State forests boost U.P. timber industry

Michigan State Roundup

Published January 1, 1994  | January 1994 issue

In a move that will help stabilize the state's timber industry, the Michigan Legislature allotted an additional $900,000 to the state's timber sale budget for fiscal 1993-94.

The funds make possible the hiring of additional state forestry workers to prepare trees for cutting and offer loggers about 100,000 cords more timber, bringing state harvests to a total of about 900,000 cords. "This new funding is unprecedented in a tight budget year," says Peter Grieves, executive director of the Michigan Association of Timbermen. Grieves adds that the legislation is a recognition of the importance of the state's timber industry.

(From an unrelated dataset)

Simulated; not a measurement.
{"material": "Pm-3m YbIn(110) on P3₁21 Te(10-10)", "family": "metals on semiconductors and insulators", "design": {"substrate": "Te", "film": "YbIn", "fit": 1}, "method": "Our DFT code. r²SCAN+rVV10 with PAW at 480 eV and a dipole correction, on two stoichiometric slabs that meet at one interface, in vacuum. A metal's slab is about 12 Å thick, and another's about 18 to 22 Å, or less in the densest crystals. The learned potential PET-MAD, with D3, thins the strained film, relaxes each slab's far face, and searches the placings of a few stored endings. It moves a magnetic metal, and some other magnets, only as a whole, and those thin as a usual metal does. For up to three pairs of endings, DFT then relaxes up to 6 Å on each side of the interface, with the rest of the film rigid, and the same atoms of each slab alone. The values are those of the pair with the highest work of separation less the cost of its two cuts, which is the potential's less what the bare slabs gain in DFT. Band edges are the unstrained bulk crystals' in HSE06, plus spin–orbit shifts from r²SCAN in VASP where an element is as heavy as Cu (in a magnet, only with Se, Br, Te or I). They are lined up by the atoms' potentials in each slab's middle, and followed to the interface along any field there. Where a metal's carriers enter r²SCAN's own bands, they are read just behind the relaxed atoms. The crystals were relaxed once beforehand in VASP's r²SCAN+rVV10, and PET-MAD ranked their faces.", "check_against_measurements": {"summary": "The barriers were compared with published measurements on 249 pairs, whatever face was measured and with a pair's two barriers related by its measured gap, and were 0.45 eV off for electrons and 0.53 for holes (root mean square), with the largest misses on wide gaps. Their differences between two substrates under one metal beat predicting none, though for electrons only narrowly without the gaps of over 5 eV, but those between two metals on one substrate didn't: they were 0.44 eV off against 0.38, though 70% of those measured at 0.2 eV or more had the right sign. The works were compared with those of 62 pairs, mostly from liquid drops on ceramics or glass and then raised by 28% (the median by which the solid metals' calculated surface energies exceed their liquids' measured surface tensions), and were 0.76 J/m² too high on average, most of all on nitrides, SiC and diamond, and their differences were worse than predicting none (1.04 against 0.54 J/m²). The dipole is unchecked. Where two metals' barriers were calculated to differ by 0.65 eV or more, the measured difference was typically a third of that, so a ranking of metals is the calculation's, and may not hold in real contacts. The 25 electron barriers that were calculated at 0.6 eV or less, with 1.5 eV or more for holes, were 0.5 eV too low on average. About a fifth of the library was added after this comparison: most of its magnets, ordered alloys and semimetals, every crystal of over 24 atoms, and those with Pr, Nd or a noble gas. Eleven electron barriers with those metals, seven of them Cr's, were then 0.77 eV off, or 0.43 without Cr on BN, which was 2.2 eV too low. Three more were stopped unfinished.", "properties": {"electron barrier": {"bar": "missed, with an error in a change of substrate of 0.63 eV, against a bar of 0.40 and 1.31 for predicting no change", "least_change_taken_as_resolved": "0.65 eV"}, "hole barrier": {"bar": "missed, with an error in a change of substrate of 0.80 eV, against a bar of 0.40 and 1.71 for predicting no change", "least_change_taken_as_resolved": "0.8 eV"}}, "failed": {"a barrier's change between two metals on one substrate": "an error of 0.44 eV, against a bar of 0.40 and 0.38 for predicting no change", "work of separation": "an error in a change of 1.04 J/m², against a bar of 0.45 and 0.54 for predicting no change"}}, "known_limit": "Against measurements of liquid metals on crystals with a gap, this method's works of separation did worse than predicting no change. They are those of ideal, clean faces, and can be many times the measured ones, above all on diamond, SiC and nitrides.", "no_result": "In the learned potential PET-MAD the two crystals' atoms mix at once, so the search found no abrupt interface.", "run_times": ["HSE06 band edges of a bulk crystal in our DFT code (3 atoms): 7 s on 16 vCPUs (AMD EPYC).", "r²SCAN+rVV10 potentials and edges of a bulk crystal in our DFT code (3 atoms): 4 s on 16 vCPUs (AMD EPYC)."]}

Based on a study prepared for the Timbermen Association, the trickle-down impact of the additional timber will be about $391 of new economic activity for every cord of wood harvested. In addition, the harvest is expected to create a total of nearly 1,400 new jobs and bring an additional $1 million in state tax revenue. The state's move also "provides security for the jobs that are there now," Grieves says.

In an aggressive market climate, Grieves says, the extra timber will command high stumpage fees. With timber supplies in the Upper Peninsula (U.P.) impacted by a timber shortage in the West, stumpage fees, the price paid for the right to harvest timber, have increased by over 20 percent, Grieves says.

In addition to the vote of confidence from the state Legislature, another program that will contribute to the viability of the U.P.'s timber industry is the Michigan Forest Development Fund. The fund is a prototype for a national program that allows the state to sell $20 million in revenue bonds. The proceeds from the bond sales go toward making an investment in the best-yielding forest practices. The bondholder would be repaid with revenues from results of the program. "These programs realize the potential that exists in the forest lands," Grieves says.

Forestry adds about $5 billion to the state economy annually and employs one of every 15 manufacturing workers.